Happy Git with R

Happy Git with R
Author

Landon Getting

Published

February 2, 2023

Prompt:

git and Github are tools for helping with versioning of files in collaborative efforts as well as archiving entries for your future self. Unfortunately working with git isn’t always completely straightforward. Jenny Bryan’s book “Happy git and github with R” helps with that. The book is available from http://happygitwithr.com/. Have a look over the index and pick one of the chapters for a more in-depth read.

Write a blog post answering the following questions:

  1. Write a short (100-150 words) summary of the chapter you read in-depth.
  2. Looking back at all of the team projects you have been involved in, describe the biggest mishap you had. Could that have been avoided using git? How?.
  3. Give an example of one new git feature that you learned about from Jenny Bryan’s book..

Chapter 27: The Repeated Amend - Summary

During Lab 1, you may have encountered a similar situation to our group. Our repository was quickly filled with many small commits that ranged from changing a single argument to entire sections of the lab. The repeated amend workflow will be useful in the future as I strive to make my version history more digestible for collaborators.

Instead of performing many small commits, the amend action allows you to edit a previous commit as you make unforeseen positive progress. This is possible in RStudio through the “amend previous commit” check box in the commit interface window. Once you have completed a section of code or accomplished a goal, then commit. The commit history will show you finished the section or accomplished the goal in a single commit rather than many smaller commits. Once you’ve tested the code and feel good about the commit, you can push it and repeat the process for the next task.

Team Mishap

In an introductory data mining class, my group took an especially long time to develop, train, and test our model because no one knew which file was most updated or advanced. We desperately needed a lesson on reproducible code as well. R scripts were named after the author and usually had a number or adjective to further describe the iteration (ex. Landon_6 or Zach_CleanData). Git would have eliminated this confusion through a main branch that is pulled from and pushed to as progress is made individually.
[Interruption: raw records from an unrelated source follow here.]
Computed values

## HfN5Y4 (C2/m, no. 12)
r²SCAN results
magnetization M: 0.00 μB/atom

## In7Pt3 (Im-3m, no. 229)
r²SCAN results
magnetization M: 0.00 μB/atom

## As2O6Sr (P-31m, no. 162)
r2SCAN+rVV10 results
magnetization M: 0.00 μB/atom

## CoZn3 (I4/mmm, no. 139)
r²SCAN results
magnetization M: 0.26 μB/atom

## Sc2FeC2 (C2/m)
r²SCAN results
magnetization M: 0.00 μB/atom

## GaNSc3 (Pm-3m, no. 221)
r²SCAN results
magnetization M: 0.00 μB/atom

## TaV2C (C2221)
r²SCAN results
magnetization M: 0.00 μB/atom

## hexagonal close-packed Tl
r²SCAN results
magnetization M: 0.00 μB/atom

## L12 ZrAl3 (Pm-3m)
r²SCAN results
magnetization M: 0.00 μB/atom

## Ga2MgN4Sn (Pmn21, no. 31)
r2SCAN+rVV10 results
magnetization M: 0.00 μB/atom

## Ta8Sn (R-3)
r²SCAN results
magnetization M: 0.00 μB/atom

## AgAlTe2 (I-42d, no. 122)
r²SCAN results
magnetization M: 0.00 μB/atom

## calcite-type BCrO3
r²SCAN results
magnetization M: 0.00 μB/atom

## cubic SiV3
r²SCAN results
remark: the magnetic order is undecided
magnetization M: 0.19 μB/atom

## AlAsSZn (R3m, no. 160)
r²SCAN results
magnetization M: 0.00 μB/atom

## CPbZr2 MAX phase
r²SCAN results
magnetization M: 0.00 μB/atom

## ZnAlAsSe (R3m)
r²SCAN results
magnetization M: 0.00 μB/atom

## CaHI (P4/nmm, no. 129)
r2SCAN+rVV10 results
magnetization M: 0.00 μB/atom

In many of the scripts, file paths were hard coded. Instead of saving a cleaned or manipulated data frame as a new file in a common repo, we each spent hours running code to produce it as an object in our local R Studio. It was a disaster. The group has come a long way since the project and it is funny to look back on our ineptitude.

New Git Feature!

If you become stuck during a cycle of repeated amends (or at any time prior to a commit), utilize the “Diff” or “Commit” actions in RStudio to either discard all changes or discard a chunk of changes.